Fix By: Brad House (@bradh352)
PR #568 increased the warning levels and c-ares code emitted a bunch of warnings. This PR fixes those warnings and starts transitioning internal data types into more proper forms (e.g. data lengths should be size_t not int). It does, however, have to manually cast back to what the public API needs due to API and ABI compliance (we aren't looking to break integrations, just clean up internals).
Fix By: Brad House (@bradh352)
c-ares was missing a couple of common compiler warnings during building that are widely recognized as a best practice. This PR makes no code changes, only build system changes to increase warning levels.
This PR does cause some new warnings to be emitted, a follow-up PR will address those.
Fix By: Brad House (@bradh352)
All files have their licence and copyright information clearly
identifiable.
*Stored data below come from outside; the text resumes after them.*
Task: estimate the PBE0-D3(BJ)//ωB97X-D3(BJ) result for the gas-phase reaction Hf(MeCp)2(CH3)2 + cyclo[NHSiH2NHSiH2] → Hf(cyclo[NSiH2NHSiH2])(MeCp)(CH3)2 + MeCpH (second reactant: a molecular model of a silazane ring of two Si; surface modeled: silicon nitride; MeCpH: 1-methylcyclopentadiene) (remark: not checked against measurements; a structure keeps a stray imaginary mode).
Answer: activation enthalpy at 298 K relative to the separated reactants on the singlet surface 107.7 kJ mol⁻¹

Task: estimate the CCSD(T)//PBE0-D3(BJ) result for the gas-phase reaction Si(CH3)3(N(C(CH3)(NCH3))(CH3)) → Si(CH2)(CH3)(N(C(CH3)(NCH3))(CH3)) + CH4 (remark: the same calculation in ωB97M-V missed its lab check on main-group barriers).
Answer: enthalpy of activation at 298 K for a single step 329.6 kJ mol⁻¹

Q: What does PW6B95-D3(BJ)//ωB97X-D3(BJ) give for the gas-phase reaction Si(CH3)3(N(CH3)2) + SiH(OSiH3)3 → SiH(CH3)3 + Si(OSiH3)3(N(CH3)2) (second reactant: a molecular model of a hydride; surface modeled: silica) (remark: not checked against measurements)?
A: The activation enthalpy at 298 K relative to the separated reactants on the singlet surface is 88.6 kJ mol⁻¹.

Q: What does ωB97M-V//ωB97X-D3(BJ) give for the gas-phase protolysis Co(acac)2 + HCl → Co(acac)Cl + Hacac (Hacac: acetylacetone (enol), acac: acetylacetonate) (remark: this method missed its lab check on activation energies; the saddle lies below the separated products)?
A: The ΔH‡ for the quartet channel at T = 298 K referenced to the isolated reactants is 4.6 kJ mol⁻¹.

Task: estimate the PBE0-D3(BJ) result for the gas-phase reaction Al(N(CH3)2)2(MeCp) → AlH(N(CH3)2)2 + cyclo[C(CH2)CHCHCHCH] (remark: the same calculation in ωB97M-V missed its lab check on main-group barriers; a bond opens before this saddle, over an unknown barrier).
Answer: enthalpy of activation at 298 K for a single step 201.8 kJ mol⁻¹ and activation entropy at 298 K and 1 bar (one step) -1 J/(mol K)

Task: estimate the r2SCAN-D4//PBE0-D3(BJ) result for the gas-phase reaction Sc(N(CH3)2)3 → ScH(N(CH3)2)2 + CH3NCH2 (remark: the same calculation in ωB97M-V missed its lab check on main-group barriers; the saddle lies below the separated products).
Answer: enthalpy of activation at 298 K for a single step 106.3 kJ mol⁻¹

Q: What does ωB97M-V//ωB97X-D3(BJ) give for the gas-phase reaction Al(CH3)3 + Si(OH)(OSiH3)3 → Al(OSi(OSiH3)3)(CH3)2 + CH4 (second reactant: a molecular model of a lone silanol; surface modeled: silica) (remark: not checked against measurements)?
A: The activation enthalpy at 298 K relative to the separated reactants on the singlet surface is -30.4 kJ mol⁻¹.

Task: estimate the r2SCAN+rVV10//PBE0-D3(BJ) result for the gas-phase reaction Si(CH3)3(OC(CH3)(CHC(CH3)(O))) → Hacac + Si(CH2)(CH3)2 (Hacac: acetylacetone (enol)) (remark: the same calculation in ωB97M-V missed its lab check on main-group barriers).
Answer: enthalpy of activation at 298 K for a single step 289.7 kJ mol⁻¹

Q: What does ωB97M(2)//PBE0-D3(BJ) give for the gas-phase reaction PH2(hmds) → PH + SiMe3(NHSiMe3) (hmds: bis(trimethylsilyl)amido) (remark: not checked against measurements; the products need a change of spin)?
A: The ΔH‡ (298 K), one step is 227.2 kJ mol⁻¹.

Q: What does r2SCAN-D4//PBE0-D3(BJ) give for the gas-phase reaction MoCpH(CO)3 + NH3 → MoCp(NH2)(CO)3 + H2 (remark: not checked against measurements; the barrier from the reactants' complex may be much higher)?
A: The ΔH^‡ at 298 K for one step, referenced to isolated reactants is 260.8 kJ mol⁻¹.

Task: estimate the optB88-vdW//PBE0-D3(BJ) result for the gas-phase reaction Al(EtCp)Cl2 → Al(CH3)Cl2 + cyclo[C(CH2)CHCHCHCH] (remark: the same calculation in ωB97M-V missed its lab check on main-group barriers; a bond opens before this saddle, over an unknown barrier).
Answer: enthalpy of activation at 298 K for a single step 169.1 kJ mol⁻¹

Q: What does r2SCAN+rVV10//PBE0-D3(BJ) give for the gas-phase reaction Al(CH3)BrCl → AlCl + CH3Br (remark: the same calculation in ωB97M-V missed its lab check on main-group barriers)?
A: The enthalpy of activation at 298 K for a single step is 399.1 kJ mol⁻¹.

Task: estimate the CCSD(T)//PBE0-D3(BJ) result for the gas-phase reaction CoCp2 → Co + [CH]1[CH][CH][CH]([CH]2[CH][CH][CH][CH]2)[CH]1 (remark: the same calculation in ωB97M-V missed its lab check on main-group barriers; the saddle lies below the separated products; a large T1 diagnostic; a ground state's spin is unsure; a bond opens before this saddle, over an unknown barrier; the products need a change of spin).
Answer: enthalpy of activation at 298 K for a single step 287.6 kJ mol⁻¹

Q: What does r2SCAN-D4//PBE0-D3(BJ) give for the gas-phase reaction SiMe3(NMe2) + NH3 → SiMe3(NH2) + HNMe2 (remark: not checked against measurements; the barrier from the reactants' complex may be much higher)?
A: The ΔH^‡ at 298 K for one step, referenced to isolated reactants is 121.8 kJ mol⁻¹.

Task: estimate the ωB97M(2)//PBE0-D3(BJ) result for the gas-phase reaction SiMe3(OMe) + H2O → SiMe3(OH) + MeOH (remark: not checked against measurements; the barrier from the reactants' complex may be much higher).
Answer: ΔH^‡ at 298 K for one step, referenced to isolated reactants 124.4 kJ mol⁻¹

Q: What does CCSD(T)//PBE0-D3(BJ) give for the gas-phase reaction SeF2 + NH3 → SeF(NH2) + HF (remark: not checked against measurements; the barrier from the reactants' complex may be much higher)?
A: The ΔH^‡ at 298 K for one step, referenced to isolated reactants is 98.7 kJ mol⁻¹.

Q: What does ωB97M-V//ωB97X-D3(BJ) give for the gas-phase protolysis NiCp2 + HCl → NiCpCl + CpH (remark: this method missed its lab check on activation energies; part of the path wasn't followed, so the barrier may be higher)?
A: The activation enthalpy ΔH‡ at 298 K for the triplet pathway from isolated reactants is 53.9 kJ mol⁻¹.

Task: estimate the CCSD(T)//PBE0-D3(BJ) result for the gas-phase reaction InEt3 + HF → InEt2F + C2H6 (remark: not checked against measurements; the reactants first form a complex; the barrier from the reactants' complex may be much higher).
Answer: ΔH^‡ at 298 K for one step, referenced to isolated reactants 3.3 kJ mol⁻¹

Q: What does ωB97M(2)//PBE0-D3(BJ) give for the gas-phase reaction Ga(OtBu)3 + H2O → Ga(OH)(OtBu)2 + tBuOH (remark: not checked against measurements; the saddle lies below the separated products; the reactants first form a complex; the barrier from the reactants' complex may be much higher)?
A: The ΔH^‡ at 298 K for one step, referenced to isolated reactants is -31.0 kJ mol⁻¹.

Task: estimate the ωB97M(2)//ωB97M-V result for the gas-phase reaction BiBr3 + H2O → BiBr2(OH) + HBr (remark: not checked against measurements; the saddle lies below the separated products; the barrier from the reactants' complex may be much higher).
Answer: ΔH^‡ at 298 K for one step, referenced to isolated reactants 55.0 kJ mol⁻¹

Task: estimate the ωB97M(2)//PBE0-D3(BJ) result for the gas-phase reaction W(NtBu)2H(NMe2) → W(NtBu)2 + HNMe2 (remark: not checked against measurements; the saddle lies below the separated products).
Answer: ΔH‡ (298 K), one step 215.2 kJ mol⁻¹

Q: What does r2SCAN-D4//PBE0-D3(BJ) give for the gas-phase reaction Sc(OEt)3 → Sc(OH)(OEt)2 + C2H4 (remark: not checked against measurements)?
A: The ΔH‡ (298 K), one step is 262.4 kJ mol⁻¹.

Task: estimate the PBE0-D3(BJ) result for the gas-phase reaction P(NEt2)3 → PH(NEt2)2 + EtN=CHMe (remark: not checked against measurements).
Answer: ΔH‡ (298 K), one step 243.9 kJ mol⁻¹ and entropy of activation at 298 K and 1 bar (one step) 2 J/(mol K)

Task: estimate the ωB97M(2)//PBE0-D3(BJ) result for the gas-phase reaction BiH2(OH) → BiH + H2O (remark: not checked against measurements; the products need a change of spin).
Answer: ΔH‡ (298 K), one step 156.3 kJ mol⁻¹

Q: What does PBE0-D3(BJ) give for the gas-phase reaction BiH2(CF3) → BiH + CHF3 (remark: not checked against measurements; the products need a change of spin)?
A: The ΔH‡ (298 K), one step is 159.5 kJ mol⁻¹ and the entropy of activation at 298 K and 1 bar (one step) is 4 J/(mol K).

Task: estimate the PBE0-D3(BJ) result for the gas-phase reaction InMe2(NiPr2) → InMe2(NHiPr) + propene (remark: not checked against measurements).
Answer: ΔH‡ (298 K), one step 260.0 kJ mol⁻¹ and entropy of activation at 298 K and 1 bar (one step) 0 J/(mol K)

Q: What does r2SCAN-D4//PBE0-D3(BJ) give for the gas-phase reaction Al(CH3CH(CH2)CH3)2Cl → Al(CH3CH(CH2)CH3)(CH3)Cl + CH3CHCH2 (remark: the same calculation in ωB97M-V missed its lab check on main-group barriers)?
A: The enthalpy of activation at 298 K for a single step is 125.9 kJ mol⁻¹.

Task: estimate the ωB97M-V//PBE0-D3(BJ) result for the gas-phase reaction Sn(NHMe)4 → SnH(NHMe)3 + HN=CH2 (remark: not checked against measurements).
Answer: ΔH‡ (298 K), one step 232.4 kJ mol⁻¹, one-step free-energy barrier, ΔG‡, at T = 298 K and p = 1 bar 235 kJ mol⁻¹, one-step free-energy barrier, ΔG‡, at T = 500 K and p = 1 bar 235 kJ mol⁻¹ and one-step free-energy barrier, ΔG‡, at T = 700 K and p = 1 bar 235 kJ mol⁻¹

Q: What does CCSD(T)//PBE0-D3(BJ) give for the gas-phase reaction MoF6 + SiH4 → MoHF5 + SiH3F (remark: not checked against measurements)?
A: The ΔH^‡ at 298 K for one step, referenced to isolated reactants is 93.3 kJ mol⁻¹.

Q: What does PBE0-D3(BJ) give for the gas-phase reaction LaI3 + H2O → LaI2(OH) + HI (remark: not checked against measurements; the saddle lies below the separated products; the reactants first form a complex; the barrier from the reactants' complex may be much higher)?
A: The ΔH^‡ at 298 K for one step, referenced to isolated reactants is -4.6 kJ mol⁻¹ and the ΔS^‡ of the elementary step at 298 K and 1 bar, vs. separated reactants is -125 J/(mol K).

Task: estimate the ωB97M(2)//PBE0-D3(BJ) result for the gas-phase reaction B(OiPr)3 + H2O → B(OH)(OiPr)2 + iPrOH (remark: not checked against measurements; the barrier from the reactants' complex may be much higher).
Answer: ΔH^‡ at 298 K for one step, referenced to isolated reactants 94.0 kJ mol⁻¹

Q: What does PBE0-D3(BJ)//ωB97M-V give for the gas-phase reaction AlMe2(NEtMe) → AlMe2(NHMe) + C2H4 (remark: not checked against measurements)?
A: The ΔH‡ (298 K), one step is 288.0 kJ mol⁻¹.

If not in the file header, they are set separately in
.reuse/dep5.
All used license texts are provided in LICENSES/
* segment random number generation into own file
* abstract random code to make it more modular so we can have multiple backends
* rand: add support for arc4random_buf() and also direct CARES_RANDOM_FILE reading
* autotools: fix detection of arc4random_buf
* rework initial rc4 seed for PRNG as last fallback
* rc4: more proper implementation, simplified for clarity
* clarifications
* CARES_RANDOM_FILE should always default to /dev/urandom
During cross-compilation, CARES_RANDOM_FILE may not be able to be appropriately
detected, therefore we should always set it to /dev/urandom and allow the
entity requesting compilation override the value. The code does appropriately
fall back if CARES_RANDOM_FILE cannot be opened.
* use set not option
When determining value for CPACK_PACKAGE_ARCHITECTURE, prefer to use
value from CMAKE_SYSTEM_PROCESSOR before falling back to uname output.
Additionally, if building from a Windows host, emit a fatal error
instead of attempting to call uname.
Fix By: Bobby Reynolds (@reynoldsbd)
As per RFC6761 Section 6.3, "localhost" lookups need to be special cased to return loopback addresses, and not forward queries to recursive dns servers.
We first look up via files (/etc/hosts or equivalent), and if that fails, we then attempt a system-specific address enumeration for loopback addresses (currently Windows-only), and finally fallback to ::1 and 127.0.0.1.
Fix By: Brad House (@bradh352)
Fixes Bug: #399
When cross compiling with yocto's meta-mingw layer, getting a dependency
error.
This is caused by the fact that advapi32 is lower case in mingw builds.
Fix By: Sinan Kaya <sinan.kaya@microsoft.com>
RANDOM_FILE was never defined by cmake, causing RC4 key generation to use the less secure rand() method.
Also, due to clashes with chain-building from other projects (e.g. curl) that may define RANDOM_FILE, this was renamed to CARES_RANDOM_FILE.
This is the proposed change for #396
Fix By: Brad House (@bradh352)
It appears that when building tests, it would hardcode enabling building
of the c-ares static library. This was probably due to Windows limitations
in symbol visibility.
This change will use the static library if it exists for tests, always.
Otherwise, it will only forcibly enable static libraries for tests on
Windows.
Fixes: #380
Fix By: Brad House (@bradh352)
Originally started by Daniel Stenberg (@bagder) with #123, this patch reorganizes the c-ares source tree to have a more modern layout. It also fixes out of tree builds for autotools, and automatically builds the tests if tests are enabled. All tests are passing which tests each of the supported build systems (autotools, cmake, nmake, mingw gmake). There may be some edge cases that will have to be caught later on for things I'm not aware of.
Fix By: Brad House (@bradh352)
The rc4 function iterates over a buffer of size buffer_len who's maximum
value is INT_MAX with a counter of type short that is not guaranteed to
have maximum size INT_MAX.
In circumstances where short is narrower than int and where buffer_len
is larger than the maximum value of a short, it may be possible to loop
infinitely as counter will overflow and never be greater than or equal
to buffer_len.
The solution is to make the comparison be between types of equal width.
This commit defines counter as an int.